Friday, March 11, 2011

The Westboro Baptist Church and when God hated Emily

Sorry I've been AWOL the last few weeks. For the 4 of you that keep up with  my blog, I'm sure you've been devastated. Sometimes, as a writer and a human being, I don't feel I have anything interesting to say. If I got paid to blog, I'm sure I could scrape out some bon mots in a hurry, but as it were, life and stress and headaches like Sumo wrestlers resting on my head intervened, and I went silent.

I've been following with amused detachment the cuckoo-kachoo Westboro Baptist Church in the news recently. This is the group of people based in Kansas who have decided to picket dead soldiers' funerals, because the war and/or the soldiers have something to do with homosexuality or the general loss of godliness.

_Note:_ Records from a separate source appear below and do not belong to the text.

Within PBE+D3+U, a (1 0 0) slab of Zn3O2S in Imm2, No. 44 (6.9 Å film) is found to have an electron affinity χ of 4.2 eV.
Neutral antisite Li on the Ti sublattice (Li_Ti) in LiTi2O4 in I41/amd, No. 141 (28-atom cell) was studied in DFT (PBEsol), where its density of states within about 0.4 eV of the Fermi energy equals 0.159 states/eV per atom.
A (001) film of CsI (about 12 Å thick) was studied in rSCAN, where its electron affinity χ equals 1.3 eV.
Au-site Cu (Cu_Au) in purple plague (AuAl2) (1 in 16) was studied in r²SCAN+D3(BJ), where its substitutional energy equals 0.9 eV.
Within hybrid DFT (HSE06), Y3ScAl2N6 in C2, No. 5 is found to have a theoretical VBM–CBM gap of 1.7 eV.
A (0 1 0) slab of ordered K0.8Na0.2Cl in Immm, No. 71 (6.2 Å film) was studied in DFT (PBEsol), where its surface formation energy equals 0.1 J/m2.
Within PBE0@PBE, Sb2Se2Te in R3m, No. 160 (remark: doubtful: the step to a band edge, which was taken from another method's bands, may not hold here) is found to have a theoretical VBM–CBM gap of 0.6 eV.
Within hybrid DFT (HSE06), a (0 0 1) slab of baddeleyite-type TiO2 (10.0 Å film) is found to have an ionization potential of 8.7 eV. As measured, TiO2 (P42/mnm) has an ionisation energy of 7.36 eV (single crystal, (001) face, photoelectron spectroscopy).
Within DFT (PBEsol), the (11-20) surface of InAlP2 in P3m1 (6.0 Å film) is found to have an ionization potential of 5.6 eV.
A (0 0 1) slab of rock-salt SnSe in Fm-3m, No. 225 (14.9 Å film) was studied in hybrid DFT (HSE06), where its theoretical minimum direct band gap equals 0.203 eV. Experiment gives bulk SnSe (orthorhombic (GeS-type, Pnma)) a smallest direct gap of 1.07 eV (single crystal, 20 K, photoreflectance).
Within DFT (r2SCAN), Hg-site In (In_Hg) (next to 1 Se and 5 Te) in SnHgSeTe in Pm, No. 6 (under -1.6% of biaxial strain in the (100) plane ({100} on the underlying tetragonal axes), 1 in 8) is found to have a density of states within about 0.4 eV of the Fermi energy of 0.301 states/eV per atom.
Within PET-OMat-S (machine-learned potential), a neutral Cu-on-Mg antisite in MgCu2O4 in C2/c (28-atom cell, from the pure elements) is found to have a defect formation enthalpy ΔHf of 4.9 eV.
HfZr3Se4S4 in C2, No. 5 was studied in DFT (PBE) (remark: doubtful: the gap is so narrow that the bands may be crossed or inverted), where its theoretical VBM–CBM gap equals 0.1 eV.
Ti2SnSiO8 in I-4m2, No. 119 was studied in DFT (PBEsol), where its hole effective mass (harmonic mean over directions) equals 1.415 m0.
AlGa5As6 in Cm, No. 8 was studied in HSE06@PBE, where its theoretical VBM–CBM gap equals 1.1 eV.
A (11-20) slab of Cd2Zn3S3Se2 in R3m, No. 160 (8.0 Å film) was studied in DFT (LDA), where its ionization potential equals 6.1 eV.
LaRu3Si2 in P6/mmm, No. 191 was studied in optB88-vdW, where its density of states within about 0.4 eV of the Fermi energy equals 0.830 states/eV per atom.
Within PBE+D3(BJ), BiAsF10 in P4/m, No. 83 is found to have an electron effective mass m* of 1.18 m0.
Within r²SCAN+SOC, a (11-20) slab of AgAl in R-3m, No. 166 (4.4 Å film) is found to have a density of states within about 0.2 eV of the Fermi energy of 0.643 states/eV per atom.
Within HSE06@PBE, BeSe in P63mc, No. 186 (under -3% of biaxial strain in the (0001) plane) is found to have a theoretical widest DOS gap near the Fermi level EF of 3.590 eV and a theoretical gap between the highest occupied and lowest unoccupied levels of 3.590 eV. Experimentally, unstrained BeSe (F-43m) has a band gap of 4.2 eV.
A (1 1 0) slab of TiSnS4 in Imma, No. 74 (5.0 Å film) was studied in hybrid DFT (HSE06), where its electron affinity χ equals 5.0 eV.
A neutral vacancy on the Ga sublattice (V_Ga) in ordered In0.75Ga0.25Se in P3m1, No. 156 (32-atom cell) was studied in PBE+D3(BJ) (remark: doubtful: the moment doesn't fit the electron count, so bands are partly filled on this k-mesh), where its total spin moment ms of the cell equals 0.775 μ_B and its largest single-site spin moment (m_max) equals 0.069 μ_B.
The (010) surface of ZrTiSi2 in Pmc21 (15.4 Å film) was studied in DFT (LDA), where its work function Φ equals 3.6 eV.
Within DFT (LDA), a (1 0 0) slab of BaPtSi3 in I4mm, No. 107 (4.4 Å film) is found to have a work function Φ of 3.4 eV.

I'm not clear on the details, because these people are certifiable. I have, in fact, tangled with them before.

Picture it: Columbus, Mississippi, early-2002. A young, winsome girl is a plucky copy editor at a local daily newspaper. Alright, I was a cranky copy editor at a newspaper that paid me just above the poverty line...oh, and the Dorothy Hamill haircut-having boss I had treated me like something that she scraped off her shoe. Among my many genuinely important duties, I had to periodically check the fax machine. Heaven forbid, an important Rotary meeting or mayoral appearance fell through the cracks. One particular day, I pulled a press release off the fax machine, and in the boldest, largest font, it read, " Matthew Shephard burning in hell since 1999," with a link listed "www.godhatesfags.org."

I was absolutely horrified, and I forget why we were even receiving the fax. It may have been the year they picketed the University of Southern Mississippi for something inane, but my liberal sensibilities were shaken. Who were these people? Who gave them the right to invoke God's name in the name of hate? So, I went to their horrid website, saw more of the same, and immediately fired off an e-mail to them, something to the effect of "I don't know to what God you're praying, but my God doesn't foster hate and judgment and would never lend his name to a group as horrible as yours. You should be ashamed of yourselves." And then, as I always did, signed Emily Gaither, Copy Editor, Commercial Dispatch. Not because I was speaking for the paper, but because I wanted them to know why I knew who they were, and a title lends a certain strength, I guess.

Maybe about 12 hours later, we got a fax that said "God hates Emily and the Commercial Dispatch," with a press release detailing how they were planning to visit our city, picket the newspaper and also several local churches...why, I have no idea. Let me explain another thing, the managing editor and two of our reporters were gay. However, Emily was taking up the indignant cause of the rainbow at this particular point. Turns out, the managing editor was in agreement with me until she related this latest development to the executive editor/OWNER of the newspaper.

In short: He e-mailed or contacted these people, and what I like to imagine is that he told them I was a renegade, a rebel, a liberal with no connections, and I did not speak for the newspaper. I have to believe he must've also told them that he supported their wacked-out views, or they would've come anyway, but, whatever...Also, I was suspended from work for a day because I had nearly brought the crazies to Main Street, and at the time I was A. Extremely grateful for not losing my job and B. Extremely grateful I wouldn't have to explain to several news stations how these people had come to be in Mississippi.

In retrospect, had I had the boss that hired me, he would've welcomed the controversy, and I might've ended up on the national news, who knows, but I find it ridiculously amusing that the conservative nation as a whole is outraged by these people, who began, as far as I can tell, out of hate for a dead, gay teenager who never harmed anyone, yet endured the most awful, brutal hate crime since segregation days. They wouldn't have identified with that, which is bad enough, but when it comes to the troops, that's when we start to care. Personally, I like to believe that everyone's death is tragic, and one doesn't weigh more than the other.

Also, Westboro Baptist Church is batshit crazy. They're all related, they're all attorneys, and they know everything imaginable about the First Amendment. Smart, insane people...like the Unabomber...gives me the chills.